George Orwell is blogging, so is Samuel Pepys. And quite aside from the content (I’m an Orwell fan, the merits of this content was discussed when the blog was launched here, and here), I think this is brilliant way of putting diaries online as open content. Delivery, at least, relies on software anyone can use for free; you and I can get the text in a machine readable format, HTML and RSS; each entry gets a URI; the entries can be tagged and commented on; locations can be mapped on Google (Orwell, Pepys), other concepts mentioned linked to encyclopaedia entries; the blog owners could, at least in principle, export the whole lot in XML and stick it in a database to process, and anyone can process entries with text mining software or by setting up a Google custom search engine or . . . .

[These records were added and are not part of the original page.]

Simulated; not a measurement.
{"title": "HF splitting its H–F bond over In and PH, with a second HF as the proton's relay, on InP(100)-(2×2), ending in P dimers with one H each", "sort": "an etchant's dissociation", "process": "chemical etching, by neutral molecules or atoms in a vacuum, with no ions, light or solvent", "equation": "*In + *PH + HF(g) + HF(g) → *In–F + *PH–H + HF(g)", "notation": "A star marks an atom that is bound to the rest of the solid, a dot a dangling bond, and (g) one molecule or atom in the gas.", "surface": "InP(100)-(2×2), ending in P dimers with one H each.", "molecules": ["HF, hydrogen fluoride"], "series": [{"series": "A molecule parts over two of the surface's atoms (the etchant: HF; the surface: InP(100)-(2×2), ending in P dimers with one H each; the atoms to which its halves are drawn: In and PH)", "what_changes": "the proton's relay", "here": "HF"}], "method": {"slab": "The slab was cut from the bulk crystal, with 9 atomic layers and a back of P dimers with one H each, which fills its bands. The lowest 4 layers and their H are held. For this record DFT relaxed all but the 36 held atoms of the slab's 80 (In₃₂P₄₀H₈), in a periodic cell of 11.77 by 11.77 Å at 90° (1.39 nm²) that is 27.5 Å high.", "dft": "Plane-wave PAW DFT, with a cutoff of 570 eV (around which the plane waves fade out), a 2×2 mesh of k-points shifted from Γ by 0.5 and 0.5 of a step, Gaussian smearing of 0.01 eV and a dipole correction. Each gas is one molecule in a box, at the same cutoff. Structures were converged on r²SCAN+rVV10's own forces, to 0.03 eV/Å unless a doubt says otherwise, by our optimiser, in which a learned potential only chooses the next point. Each energy is then a single point with a search for lower electronic states, magnetic ones included. The values in HSE06-D3(BJ), rev-vdW-DF2, RPBE and ωB97M-V are such single points on r²SCAN+rVV10's structures, and not those methods' own minima or saddles. RPBE has no dispersion term, so can put a state that dispersion binds, as it does a large adsorbed molecule, far too high.", "search": "Paths were searched with the potential PET-MAD (PET-MAD-S 1.6, learned from r²SCAN without spin), with D3(BJ) added. From 2 choices of reacting atoms it relaxed 191 poses with the bonds half made, tried to climb from 23 of them to saddles, and drove the bonds from 16 other starts, and found 23 paths, repeats included. The choices were of these sorts: over two bonded atoms; over two atoms that aren't bonded. 4 of the lowest paths were then tried in DFT. The record gives one that runs downhill from the gas if there is one, and otherwise the lowest, preferring those without side reactions. Each saddle has a negative curvature in DFT, and was followed down on both sides. A lower path, or another reaction altogether, may exist. Any barrier between the gas and the path's start wasn't searched for in DFT. Beside those counts, a second search from 30 new starts, with another learned potential, offered DFT one further path. The lowest product was also sought by a second search, from new starts.", "zero_point_terms": "They are harmonic, from the vibrations of 12 atoms at and around the reacting bonds, with all the others held.", "warnings": "The optimiser's points go through the program's interface for dynamics, which can warn of a trajectory's energy whenever the search jumps to an unrelated structure. A real change of electronic state at a given structure shows against its single point, and is then listed as a doubt."}, "known_errors": ["This sort of step hasn't been checked against measurements. Where 19 saddles from the same search were set against experiments, mostly for small molecules on silicon and metals, r²SCAN+rVV10's energy from the gas was off by 0.38 eV on average (76% of their mean size), and too low in 18.", "In a random 32 steps with a whole barrier, a harder search from another seed moved that by a mean 0.02 eV (2%), and lowered no highest saddle by over 0.05 eV. Of eight with a partial or stray path, it lowered one by 1.05 eV (75% of those barriers' mean). Of 11 with no barrier, it gave a saddle in one. Of 127 steps that were searched with several choices of relay for the proton, which can't change the reaction energy, missed lower 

0.2115], ["N", 0.3333, 1.0, 0.2115], ["N", 0.1667, 0.1667, 0.2115], ["N", 0.3333, 0.5, 0.2115], ["N", 0.5, 0.8333, 0.2115], ["N", 0.5, 0.3333, 0.2115], ["N", 0.6667, 0.6667, 0.2115], ["N", 0.8333, 1.0, 0.2115], ["N", 0.6667, 0.1667, 0.2115], ["N", 0.8333, 0.5, 0.2115], ["N", 0.0, 0.8333, 0.2115], ["N", 1.0, 0.3333, 0.2115], ["H", 0.3333, 1.0, 0.231], ["H", 0.1667, 0.1667, 0.231], ["H", 0.3333, 0.5, 0.231], ["H", 0.5, 0.8333, 0.231], ["H", 0.6667, 0.6667, 0.231], ["H", 0.6667, 0.1667, 0.231], ["H", 0.8333, 0.5, 0.231], ["H", 0.0, 0.8333, 0.231], ["H", 1.0, 0.3333, 0.231], ["O", 0.9198, 0.3902, 0.6259], ["Ca", 0.3232, 0.0523, 0.823], ["O", 0.9055, 0.9323, 0.6338], ["O", 0.9664, 0.1137, 0.8737], ["Ca", 0.4495, 0.258, 0.8789], ["O", 0.0644, 0.2275, 0.7386], ["Ba", 0.0643, 0.9523, 0.8815], ["O", 0.3657, 0.9325, 0.7936], ["Ca", 0.4054, 0.311, 0.6449], ["O", 0.0158, 0.6523, 0.7753], ["O", 0.1304, 0.554, 0.9144], ["O", 0.9623, 0.9821, 0.5731], ["Ba", 0.9259, 0.0881, 0.8261], ["O", 0.3982, 0.9338, 0.6832], ["O", 0.6588, 0.0049, 0.627], ["Ba", 0.2483, 0.68, 0.6969], ["Ca", 0.2177, 0.2717, 0.7695], ["O", 0.534, 0.2214, 0.6268], ["Ba", 0.7092, 0.6932, 0.9327], ["Ba", 0.5555, 0.6907, 0.6642], ["O", 0.5186, 0.0596, 0.5736], ["O", 0.8664, 0.1778, 0.5757], ["O", 0.2336, 0.4718, 0.7862], ["Ba", 0.36, 0.6718, 0.9474], ["O", 0.6748, 0.882, 0.78], ["Ba", 0.4619, 0.6385, 0.7568], ["Ca", 0.9069, 0.6372, 0.733], ["Ca", 0.539, 0.0695, 0.6542], ["Ba", 0.9359, 0.848, 0.6801], ["O", 0.4154, 0.8666, 0.7387], ["O", 0.5756, 0.5279, 0.6325], ["O", 0.1986, 0.8056, 0.9644], ["O", 0.8263, 0.554, 0.8366], ["Ba", 0.3391, 0.0724, 0.7146], ["O", 0.71, 0.3628, 0.5746], ["Ba", 0.7665, 0.4175, 0.6624], ["O", 0.5305, 0.1694, 0.8492], ["O", 0.5196, 0.0369, 0.9632], ["Ca", 0.3226, 0.4048, 0.8221], ["O", 0.6025, 0.4366, 0.9067], ["O", 0.7222, 0.1814, 0.6797], ["O", 0.259, 0.125, 0.5725], ["Ba", 0.0785, 0.895, 0.5997], ["O", 0.0524, 0.2655, 0.6783], ["Ba", 0.3241, 0.3243, 0.9314], ["O", 0.5157, 0.8175, 0.9095], ["Ca", 0.4726, 0.2339, 0.5866], ["O", 0.1793, 0.8687, 0.8481], ["Ca", 0.8455, 0.0799, 0.6587], ["Ca", 0.5886, 0.0395, 0.769], ["Ba", 0.6587, 0.3301, 0.9463], ["O", 0.2272, 0.3048, 0.6226], ["O", 0.3968, 0.311, 0.7437], ["O", 0.2016, 0.7828, 0.573], ["Ca", 0.5698, 0.384, 0.7724], ["Ca", 0.5611, 0.4786, 0.7135], ["O", 0.3437, 0.1801, 0.9648], ["Ba", 0.8353, 0.4991, 0.883], ["Ca", 0.2367, 0.326, 0.7063], ["O", 0.9365, 0.7239, 0.9071], ["Ba", 0.9976, 0.4989, 0.5841], ["O", 0.5269, 0.5096, 0.8028], ["O", 0.8536, 0.1463, 0.9647], ["O", 0.3097, 0.6335, 0.8516], ["O", 0.8458, 0.6623, 0.9649], ["O", 0.3016, 0.0885, 0.9066], ["Ba", 0.5345, 0.6449, 0.8717], ["Ba", 0.7155, 0.0838, 0.8743], ["Ca", 0.5992, 0.9826, 0.7075], ["Ca", 0.9822, 0.3337, 0.94], ["O", 0.7558, 0.9181, 0.6919], ["O", 0.9934, 0.4963, 0.7199], ["O", 0.2008, 0.173, 0.8092], ["Ca", 0.7228, 0.205, 0.6026], ["Ca", 0.7183, 0.3203, 0.8253], ["Ba", 0.1141, 0.3815, 0.8735], ["O", 0.9339, 0.46, 0.9655], ["Ba", 0.8605, 0.9704, 0.7425], ["O", 0.6826, 0.2703, 0.7841], ["Ba", 0.4246, 0.8561, 0.6005], ["O", 0.1743, 0.4113, 0.5699], ["O", 0.4082, 0.2895, 0.6866], ["Ba", 0.9679, 0.3964, 0.7663], ["O", 0.8986, 0.2966, 0.8402], ["Ca", 0.9111, 0.2694, 0.7093], ["O", 0.7741, 0.6036, 0.6924], ["O", 0.6806, 0.8634, 0.8442], ["Ba", 0.0821, 0.6431, 0.8218], ["Ba", 0.2851, 0.789, 0.8839], ["O", 0.4087, 0.5653, 0.7078], ["O", 0.6925, 0.5862, 0.7509], ["Ba", 0.7682, 0.6905, 0.802], ["Ca", 0.1215, 0.4032, 0.6445], ["O", 0.5991, 0.7931, 0.5753], ["Ca", 0.1022, 0.2039, 0.5881], ["O", 0.344, 0.3789, 0.8666], ["O", 0.769, 0.234, 0.916], ["Ca", 0.0154, 0.656, 0.941], ["O", 0.0886, 0.8653, 0.7249], ["O", 0.5053, 0.4552, 0.573], ["O", 0.3099, 0.6234, 0.6448], ["O", 0.8839, 0.6764, 0.5753], ["Ba", 0.4764, 0.7976, 0.815], ["Ca", 0.326, 0.0056, 0.9434], ["Ca", 0.2178, 0.829, 0.7605], ["Ca", 0.7842, 0.9434, 0.5992], ["O", 0.6325, 0.8243, 0.9642], ["O", 0.1812, 0.3809, 0.9629], ["Ca", 0.6731, 0.0107, 0.94], ["Ba", 0.3838, 0.5395, 0.6011], ["O", 0.504, 0.5052, 0.962], ["Ca", 0.6936, 0.54, 0.5967], ["O", 0.7479, 0.1159, 0.7377]]}, "structure_after_r2scan": {"lattice_angstrom": [[9.567, 5.524, 0.0], [-9.567, 5.524, 0.0], [0.0, 0.0, 52.15]], "sites_fractional": [["Ga", 0.9964, 0.4968, 0.5262], ["Ga", 0.1736, 0.8294, 0.5402], ["Ga", 0.9925, 0.997, 0.5389], ["Ga", 0.169, 0.3455, 0.5376], ["Ga", 0.3358, 0.6675, 0.532], ["Ga", 0.3128, 0.1554, 0.5387], ["Ga", 0.5075, 0.4926, 0.5393], ["Ga", 0.6562, 0.8269, 0.5411], ["Ga", 0.5027, 0.013, 0.5401], ["Ga", 0.6739, 0.3346, 0.5392], ["Ga", 0.8421, 0.6731, 0.5414], ["Ga", 0.8342, 0.1629, 0.541], ["N", 0.1674, 0.6637, 0.5237], ["N", 0.3306, 0.9982, 0.526], ["N", 0.1567, 0.1707, 0.5257], ["N", 0.3442, 0.5039, 0.5253], ["N", 0.4976, 0.8401, 0.5262], ["N", 0.4963, 0.321, 0.5266], ["N", 0.6707, 0.6664, 0.5276], ["N", 0.8235, 0.9932, 0.5265], ["N", 0.6738, 0.1698, 0.5261], ["N", 0.8327, 0.505, 0.5248], ["N", 0.0079, 0.8356, 0.5269], ["N", 0.9963, 0.3292, 0.5243], ["Ga", 0.169, 0.6703, 0.4862], ["Ga", 0.3336, 0.0002, 0.489], ["Ga", 0.1652, 0.1661, 0.4886], ["Ga", 0.3355, 0.499, 0.4877], ["Ga", 0.503, 0.8374, 0.4884], ["Ga", 0.4989, 0.3305, 0.4893], ["Ga", 0.6676, 0.6675, 0.4898], ["Ga", 0.8316, 0.9989, 0.4894], ["Ga", 0.6681, 0.1671, 0.4892], ["Ga", 0.828, 0.5008, 0.4874], ["Ga", 0.001, 0.8337, 0.4895], ["Ga", 0.9988, 0.3277, 0.4871], ["N", 0.0, 0.5, 0.4759], ["N", 0.1667, 0.8333, 0.4759], ["N", 0.0, 0.0, 0.4759], ["N", 0.1667, 0.3333, 0.4759], ["N", 0.3333, 0.6667, 0.4759], ["N", 0.3333, 0.1667, 0.4759], ["N", 0.5, 0.5, 0.4759], ["N", 0.6667, 0.8333, 0.4759], ["N", 0.5, 0.0, 0.4759], ["N", 0.6667, 0.3333, 0.4759], ["N", 0.8333, 0.6667, 0.4759], ["N", 0.8333, 0.1667, 0.4759], ["Ga", 0.0, 0.5, 0.4384], ["Ga", 0.1667, 0.8333, 0.4384], ["Ga", 0.0, 0.0, 0.4384], ["Ga", 0.1667, 0.3333, 0.4384], ["Ga", 0.3333, 0.6667, 0.4384], ["Ga", 0.3333, 0.1667, 0.4384], ["Ga", 0.5, 0.5, 0.4384], ["Ga", 0.6667, 0.8333, 0.4384], ["Ga", 0.5, 0.0, 0.4384], ["Ga", 0.6667, 0.3333, 0.4384], ["Ga", 0.8333, 0.6667, 0.4384], ["Ga", 0.8333, 0.1667, 0.4384], ["N", 0.1667, 0.6667, 0.4261], ["N", 0.3333, 1.0, 0.4261], ["N", 0.1667, 0.1667, 0.4261], ["N", 0.3333, 0.5, 0.4261], ["N", 0.5, 0.8333, 0.4261], ["N", 0.5, 0.3333, 0.4261], ["N", 0.6667, 0.6667, 0.4261], ["N", 0.8333, 1.0, 0.4261], ["N", 0.6667, 0.1667, 0.4261], ["N", 0.8333, 0.5, 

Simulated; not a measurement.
{"formula": "Ni5Se8", "space_group": "F-43m", "property": "magnetic ground state among collinear orders", "method": {"name": "r²SCAN", "program": "dft", "known_error": "On metals of V to Ni other than oxides and halides in our tests, it told rightly whether a magnet has a net moment or is an antiferromagnet in 82 of 96, made strong magnets' net moments 14% too large on average, and gave moments to 13 of 22 that have no magnetic order. Its competing phases and elements may have used any of our builds. Put on one zero, their energies agreed within 0.13 meV per atom in nine of ten, but about one magnetic run in fifty ended in another state."}, "structure": {"cell": {"a": 9.891}, "sites": [["Ni", "4a", 0, 0, 0], ["Ni", "16e", 0.3778, 0.3778, 0.3778], ["Se", "16e", 0.1339, 0.1339, 0.1339], ["Se", "16e", 0.6164, 0.6164, 0.6164]], "relaxed_in": "r²SCAN", "starting_structure": "a calculated one from the Alexandria database"}, "values": {"magnetic_order": "none", "kind_of_order_is_decided_in_this_method": true, "net_moment_μB_per_formula_unit": 0.0}, "ground_state": {"method": "r²SCAN", "program": "dft", "energy_above_hull_meV_per_atom": 13}, "notes_on_the_results": {"notes": ["Weak moments appear on a coarse mesh of k-points, but not on the finest."]}}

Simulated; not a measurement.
{"reaction": "Bi(SiMe3)Cl2 → BiCl2 + SiMe3", "what": "Loss of SiMe3 from dichloro(trimethylsilyl)bismuth as a radical, in the gas", "ligands": {"SiMe3": "trimethylsilyl"}, "about": "Each species is calculated as one uncharged molecule in vacuum, in its lowest form found, whatever its form in a real solid, liquid or vapour. Molecules are chosen to fill series, and some have never been made.", "series": ["Loss of SiMe3 from M(SiMe3)Cl2 as a radical, in the gas", "Loss of X from BiCl2X as a radical, in the gas", "Loss of SiMe3 from Bi(SiMe3)Z2 as a radical, in the gas"], "method": {"program": "The DFT code, in Gaussian basis sets, with all electrons and scalar relativity (X2C).", "structures": "Shapes, conformers and spins were searched with the learned potential OrbMol-v2. The lowest few of each spin were then relaxed in PBE0-D3(BJ), which also gave the harmonic vibrations. That used x2c-TZVPPall on C and H, and the energies' basis on other atoms.", "energies": "Single points on those structures, each with a search for lower electronic states, in x2c-TZVPPall (quadruple zeta from K on) with added diffuse functions, and with no counterpoise correction. Open shells are unrestricted, and so is a singlet where that lowers it. Each species has the spin that is lowest in ωB97M-V, which is the main method. ωB97M(2) is a double hybrid.", "CCSD(T)": "On restricted Hartree–Fock orbitals, in x2c-TZVPPall, plus MP2's change on going to x2c-QZVPPall with added diffuse functions. Hf to Hg instead have cc-pwCVTZ-PP and cc-pwCVQZ-PP, with core potentials. The valence is correlated, with any shells just under it, and the rest is frozen. It isn't extrapolated to a complete basis.", "thermal_terms": "An ideal gas at 1 bar, of rigid rotors with PBE0-D3(BJ)'s unscaled harmonic vibrations. The entropy of modes under about 100 cm⁻¹ is damped by Grimme's formula. Only one conformer counts, so entropies and free energies of floppy molecules are rough. All the methods share these terms, and the spin–orbit shift.", "charges_and_bond_orders": "Intrinsic charges and spin populations come from the DFT code's own form of intrinsic atomic orbitals, and bond orders are Wiberg–Mayer indices in similar orbitals.", "spin_orbit_coupling": "Its shift is that of self-consistent two-component PBE0, in a triple-zeta basis with spin–orbit core potentials on heavy atoms. A light degenerate radical has its first-order lowering instead, and a free F, Cl or Br atom has its hydride's shift plus that lowering (an atom's from the DFT code's built-in PBE atom)."}, "check_against_measurements": "This reaction counts as unchecked, as the check had too few cases like it. On 36 measured main-group bond enthalpies (nearly all to H, halogens or alkyls, and none of them to Ga or In), ωB97M-V is off by a mean of 10 kJ/mol (3.1%), and passes the marks that were set beforehand.", "check_of_the_search": "Of 139 random reactions that were searched again, with 2.5 times the effort and other random starts, 0 of 263 species and 2 of 32 saddles came out over 4 kJ/mol lower. The largest fall in a barrier was 41 kJ/mol (13%). The reaction enthalpies moved by a mean of 0.1 kJ/mol (0.04%). That leaves out 1 whose repeat hadn't ended.", "products_less_reactants": {"enthalpy_at_298_K_kJ_per_mol": {"ωB97M-V": 229.5, "PBE0-D3(BJ)": 223.1, "r²SCAN-D4": 208.5, "ωB97M(2)": 231.6, "CCSD(T)": 228.4}, "agreement": "The 5 values agree on its sign. They span 23 kJ/mol, or 10% of ωB97M-V's.", "its_parts_kJ_per_mol": {"ωB97M-V electronic energy": 242.1, "spin–orbit shift": -5.8, "PBE0-D3(BJ) zero-point energy": -5.8, "heating to 298 K": -1.1}, "PBE0-D3(BJ)_entropy_at_298_K_J_per_mol_K": 174, "ωB97M-V_Gibbs_energy_at_1_bar_kJ_per_mol": {"298 K": 177, "500 K": 140, "700 K": 103}, "D3(BJ)_dispersion's_part_of_PBE0's_value_kJ_per_mol": 19.3}, "the_broken_bond_in_PBE0-D3(BJ)": {"ligand": "SiMe3", "distances_Å": {"Bi–Si": 2.694}, "bond_order": 0.88, "relaxed_force_constant_N_per_m": 114, "ligand's_intrinsic_charge_e": 0.13, "ligand's_Bader_charge_e": 0.21, "electronic_energy_to_part_the_unrelaxed_fragments_kJ_per_mol": 237, "their_relaxation_afterwards_kJ_per_mol": {"the rest": -1, "the ligand": -1}}, "ceilings_on_the_rate": {"method": "A rough ceiling, as no path was searched: the equilibrium constant, times the rate at which the two products would rejoin if every collision of hard spheres 5 Å across did so, and at most kT/h. A barrier to rejoining, a change of spin or the need to line up makes the real rate lower, perhaps by powers of ten. It's the forward rate alone, in the high-pressure limit, so a small molecule at a reactor's pressure can be far slower, and a surface far faster. The rates aren't checked against measurements, and an error of 10 kJ/mol changes one 8-fold at 300 °C. The methods share their entropies, whose error can be tenfold too, and isn't in the spread.", "200 °C": {"log10_of_the_rate_per_s": {"ωB97M-V": -6.3, "PBE0-D3(BJ)": -5.6, "r²SCAN-D4": -4.0, "ωB97M(2)": -6.5, "CCSD(T)": -6.2}, "spread_across_methods_in_powers_of_ten": 2.5, "in_ωB97M-V": {"set_by": "the products' parting", "ΔH_kJ_per_mol": 227, "log10_of_the_prefactor_of_exp(−ΔH/RT)_per_s": 18.7}}, "300 °C": {"log10_of_the_rate_per_s": {"ωB97M-V": -1.9, "PBE0-D3(BJ)": -1.3, "r²SCAN-D4": 0.0, "ωB97M(2)": -2.1, "CCSD(T)": -1.8}, "spread_across_methods_in_powers_of_ten": 2.1, "in_ωB97M-V": {"set_by": "the products' parting", "ΔH_kJ_per_mol": 225, "log10_of_the_prefactor_of_exp(−ΔH/RT)_per_s": 18.7}}, "400 °C": {"log10_of_the_rate_per_s": {"ωB97M-V": 1.2, "PBE0-D3(BJ)": 1.7, "r²SCAN-D4": 2.9, "ωB97M(2)": 1.1, "CCSD(T)": 1.3}, "spread_across_methods_in_powers_of_ten": 1.8, "in_ωB97M-V": {"set_by": "the products' parting", "ΔH_kJ_per_mol": 224, "log10_of_the_prefactor_of_exp(−ΔH/RT)_per_s": 18.6}}}, "species": [{"species": "Bi(SiMe3)Cl2", "name": "dichloro(trimethylsilyl)bismuth", "formula": "C3H9BiCl2Si", "spin": "singlet", "starts_relaxed": {"by the learned potential": 24, "by DFT, until clearly higher": 1}, "in_PBE0-D3(BJ)": {"bonds_to_the_centre": [{"ligand": "SiMe3", "count": 1, "distances_Å": {"Bi–Si": 2.694}, "bond_order": 0.88, "relaxed_force_constant_N_per_m": 114, "ligand's_intrinsic_charge_e": 0.13}, {"ligand": "Cl", "count": 2, "distances_Å": {"Bi–Cl": 2.458}, "bond_order": 0.81, "relaxed_force_constant_N_per_m": 179, "ligand's_intrinsic_charge_e": -0.42}], "angles_degrees": {"Cl–Bi–Cl": [100], "Cl–Bi–Si": [90, 91]}, "centre's_charge_e": {"intrinsic": 0.7, "Bader": 0.9}, "dipole_moment_D": 4.38, "highest_filled_level_eV": -6.69, "orbital_gap_eV": 4.68, "zero_point_energy_kJ_per_mol": 297.9, "entropy_at_298_K_J_per_mol_K": 481, "strongest_harmonic_infrared_bands_[cm⁻¹,km/mol]": [[312, 57], [328, 25], [857, 247], [867, 115], [1270, 70]], "atoms_Å": "Bi 0.000 0.000 0.000; C -2.192 2.090 -2.142; Si -0.651 2.365 -1.114; C -0.962 3.554 0.287; C 0.798 2.906 -2.170; H -2.016 1.392 -2.963; H -2.525 3.037 -2.576; H -3.003 1.700 -1.525; H -0.070 3.664 0.906; H -1.233 4.536 -0.111; H -1.775 3.199 0.922; H 0.597 3.890 -2.604; H 0.986 2.212 -2.993; H 1.706 2.982 -1.569; Cl -1.959 0.131 1.478; Cl 1.661 1.120 1.423"}}, {"species": "BiCl2", "name": "bismuth dichloride", "formula": "BiCl2", "spin": "doublet", "⟨S²⟩_in_ωB97M-V": 0.753, "starts_relaxed": {"by the learned potential": 8, "by DFT, until clearly higher": 3}, "in_PBE0-D3(BJ)": {"bonds_to_the_centre": [{"ligand": "Cl", "count": 2, "distances_Å": {"Bi–Cl": 2.427}, "bond_order": 0.91, "relaxed_force_constant_N_per_m": 201, "ligand's_intrinsic_charge_e": -0.38}], "angles_degrees": {"Cl–Bi–Cl": [99]}, "centre's_charge_e": {"intrinsic": 0.76, "Bader": 1.06}, "centre's_intrinsic_spin_population": 0.92, "dipole_moment_D": 3.56, "highest_filled_level_eV": -6.25, "orbital_gap_eV": 2.89, "zero_point_energy_kJ_per_mol": 4.7, "entropy_at_298_K_J_per_mol_K": 319, "strongest_harmonic_infrared_bands_[cm⁻¹,km/mol]": [[106, 2], [327, 71], [347, 27]], "atoms_Å": "Bi 0.000 0.000 0.000; Cl 1.203 -1.969 0.754; Cl -2.207 -0.580 0.827"}}, {"species": "SiMe3", "name": "trimethylsilyl radical", "formula": "C3H9Si", "smiles": "C[Si](C)C", "spin": "doublet", "⟨S²⟩_in_ωB97M-V": 0.751}], "run_times": ["search over shapes, conformers and spins, with the learned potential OrbMol-v2, 3 runs (3 to 16 atoms): 9 to 32 s each on 4 vCPUs (AMD EPYC, Intel Xeon).", "PBE0-D3(BJ) relaxations and vibrations, in the DFT code (16 atoms): 257 s on 8 vCPUs (AMD EPYC).", "single points in four functionals, with PBE0's charges and bond orders, in the DFT code (16 atoms): 161 s on 8 vCPUs (AMD EPYC).", "PBE0-D3(BJ) relaxations and vibrations, in the DFT code, 2 runs (3 to 13 atoms): 36 to 240 s each on 4 vCPUs (AMD EPYC).", "single points in four functionals, with PBE0's charges and bond orders, in the DFT code, 2 runs (3 to 13 atoms): 38 to 51 s each on 4 vCPUs (AMD EPYC).", "PBE0 single points without and with spin–orbit coupling, in the DFT code (16 atoms): 19 s on 8 vCPUs (AMD EPYC).", "CCSD(T) in a triple-zeta basis, and MP2 in a quadruple-zeta one, in the DFT code (16 atoms): 172 s on 32 vCPUs (Intel Xeon).", "PBE0 single points without and with spin–orbit coupling, in the DFT code, 2 runs (3 to 13 atoms): 20 to 22 s each on 4 vCPUs (AMD EPYC).", "CCSD(T) in a triple-zeta basis, and MP2 in a quadruple-zeta one, in the DFT code (3 atoms): 29 s on 8 vCPUs (AMD EPYC).", "CCSD(T) in a triple-zeta basis, and MP2 in a quadruple-zeta one, in the DFT code (13 atoms): 49 s on 16 vCPUs (AMD EPYC).", "PBE0-D3(BJ) single points of the two unrelaxed fragments, in the DFT code (3 atoms): 13 s on 4 vCPUs (AMD EPYC)."]}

The two examples above are slightly short of perfect. I like to see the dates for the blog entries matching the dates for the diary entries (the Pepys diaries do this, Orwell managed it at first, but then slipped). And I think it would make more sense if the monthly archives were arranged to be read top-to-bottom in chronological order. Also I wonder if hosting on wordpress.com is the best idea. It has its attractions, but the tags in the Orwell blog link to posts from other blogs which are well out of scope while the Pepys diary has some very interesting customizations; also if the Orwell blog owners do ever find a way to go back to posting against the diary entry date I imagine they would have problems setting up redirects so that links to the current posts still work.
1. I guess I should be clear: I’m not saying that these diaries are open content. The Pepys text is from Project Gutenberg, I don’t know the licensing arrangements for other aspects of the blog; Orwell’s text is still copyright in many countries (including the UK and the US), I don’t the licensing arrangements for the blog.
2. The Orwell diary is on WordPress.com; Pepys uses a customized installation of Moveable Type.